→ **PROBLEM STATEMENT**:
According to the notation and terminology file, what is the set $A \times B$ of all tuples $(a, b)$ with $a \in A$ and $b \in B$ called?

STUDY TEXT section start

Advanced/Linear Algebra 101/parts/0 notation.tex

@@ -0,0 +1,87 @@
+\section{Notation and Terminology}
+
+\definition{}
+\begin{itemize}
+	\item $\mathbb{R}$ is the set of all real numbers.
+	\item $\mathbb{R}^+$ is the set of positive real numbers. Zero is not positive.
+	\item $\mathbb{R}^+_0$ is the set of positive real numbers and zero.
+\end{itemize}
+
+Mathematicians are often inconsistent with their notation. Depending on the author, their mood, and the phase of the moon, $\mathbb{R}^+$ may or may not include zero. I will use the definitions above.
+
+
+\definition{}
+Consider two sets $A$ and $B$. The set $A \times B$ consists of all tuples $(a, b)$ where $a \in A$ and $b \in B$. \\
+For example, $\{1, 2, 3\} \times \{\heartsuit, \star\} = \{(1,\heartsuit), (1, \star), (2,\heartsuit), (2, \star), (3,\heartsuit), (3, \star)\}$ \\
+This is called the \textit{cartesian product}.
+
+\vspace{4mm}
+
+You can think of this as placing the two sets \say{perpendicular} to one another:
+
+\begin{center}
+\begin{tikzpicture}[
+	scale=1,
+	bullet/.style={circle,inner sep=1.5pt,fill}
+]
+	\draw[->] (-0.2,0) -- (4,0) node[right]{$A$};
+	\draw[->] (0,-0.2) -- (0,3) node[above]{$B$};
+
+	\draw (1,0.1) -- ++ (0,-0.2) node[below]{$1$};
+	\draw (2,0.1) -- ++ (0,-0.2) node[below]{$2$};
+	\draw (3,0.1) -- ++ (0,-0.2) node[below]{$3$};
+
+	\draw (0.1, 1) -- ++ (-0.2, 0) node[left]{$\heartsuit$};
+	\draw (0.1, 2) -- ++ (-0.2, 0) node[left]{$\star$};
+
+	\node[bullet] at (1, 1){};
+	\node[bullet] at (2, 1) {};
+	\node[bullet] at (3, 1) {};
+	\node[bullet] at (1, 2) {};
+	\node[bullet] at (2, 2) {};
+	\node[bullet] at (3, 2) {};
+
+
+	\draw[rounded corners] (0.5, 0.5) rectangle (3.5, 2.5) {};
+	\node[above] at (2, 2.5) {$A \times B$};
+
+\end{tikzpicture}
+\end{center}
+
+\problem{}
+Let $A = \{0, 1\} \times \{0, 1\}$ \\
+Let $B = \{ a, b\}$ \\
+What is $A \times B$?

STUDY TEXT section end
SUPPLIED INFORMATION section start

First-principles data

1. HgTe (F-43m, No. 216), -2.4% equibiaxial strain in (001): PBEsol V/N 34.1 Å³/atom; vs lab value: unstrained HgTe (F-43m): volume = 34.01 Å³/atom (diffraction)
2. AgLi3Cl4 (R3m, No. 160), (0001) plane strained biaxially by +2%, remaining dimensions unchanged: PBEsol E(ε) − E(0) 2.780 meV atom⁻¹, mean in-plane stress (negative in compression) 1.002 GPa
3. RhYBC (P4/nmm, No. 129): r2SCAN+SOC V/N 13.2 Å³/atom
4. cubic BaF2 (Fm-3m), -2% biaxial strain in the (001) plane: PBEsol mass per unit volume 5.162 g/cm3, average nearest-neighbor distance ⟨dNN⟩ 2.637 Å, minimum distance from F to its nearest neighbors 2.637 Å, maximum first-shell bond length around fluorine 2.637 Å, out-of-plane strain normal to (001) 1.933 %; vs lab value: unstrained BaF2 (CaF2 type, Fm-3m): density = 4.9 g/cm³ (powder, 300 K, X-ray diffraction)
5. TaAs (I41md, No. 109): PBEsol C44 86.62 GPa, frequency of the highest optical mode at Γ in the computed cell 281.1 cm-1, VRH Poisson's ratio 0.276, speed of sound (longitudinal, polycrystalline) 5.121 km s⁻¹, vt (polycrystal) 2.847 km s⁻¹, Debye temperature from elastic constants 366.5 K
6. HfB (Cmcm, No. 63): PBEsol bulk modulus 206 GPa
7. PbSnCd2Ge2P2As2 (P1, No. 1), +0.8% equibiaxial strain in (100): rVV10 DOS near EF (about ±0.2 eV) 0.129 states/eV per atom
8. BeCdHg3S5 (R3m): PBEsol softest optical mode frequency at q = 0 (negative if unstable) 19.39 cm-1
9. Ti3HfS8 (R-3m, No. 166): r2SCAN enthalpy of formation -1.57 eV per atom
10. LaAlIn2O6 (R-3): PBEsol bulk modulus 132 GPa
11. AgLaOSe (P4/nmm, No. 129): r2SCAN+D3(BJ) V/N 19.7 Å³/atom
12. GaRuMg (I4mm, No. 107): r2SCAN Debye temperature from elastic constants 399.1 K
13. GaLa3O (P4/mmm, No. 123): SCAN+rVV10 enthalpy of formation -1.50 eV per atom
14. Ba2Zn2SiPb (P-6m2, No. 187): r2SCAN V/N 30.0 Å³/atom
15. PdWTiHf (P4mm, No. 99): PBEsol bulk resistivity at room temperature 18.1 μΩ cm
16. Pt2TiSc (P4/mmm, No. 123): PBEsol softest optical mode frequency at q = 0 (negative if unstable) 71.87 cm-1
17. Ti4N3 (Cmmm, No. 65), -1.5% uniaxial strain parallel to [010]: MACE-MPA-0 (machine-learned potential) V/N 10.8 Å³/atom
18. ScInRb2S4 (P2/m, No. 10): PBEsol calculated electronic band gap 1.34 eV
19. Ga2AuCu3Ca4 (Cm, No. 8), -1% equibiaxial strain in (001): rev-vdW-DF2 calculated electronic band gap 0.00 eV
20. ZrHfO4 (I-4m2, No. 119): PBEsol calculated minimum vertical band gap 4.253 eV
21. TlNaSe2S (Cm, No. 8): r2SCAN enthalpy of formation -0.51 eV per atom
22. Ti2ScKO6 (Imm2, No. 44): HSE06+BSE ground-state direct-exciton binding energy 0.473 eV, lowest dipole-allowed exciton energy 3.511 eV, refractive index at 589 nm including excitonic effects 2.523
23. Sn2Sb2Te3Se2 (Cm): HSE06 (remark: doubtful: the cell and its end members may not have kept one structure) formation energy referenced to the Cm phases of Sn2Sb2Se5 and Sn2Sb2Te5 23.86 meV atom⁻¹
24. PdTaTe3S (Cm, No. 8), in the PtPdTe3S lattice: rVV10 softest optical mode frequency at q = 0 (negative if unstable) 44.74 cm-1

SUPPLIED INFORMATION section end

→ **TASK ANSWER**:
It is called the cartesian product.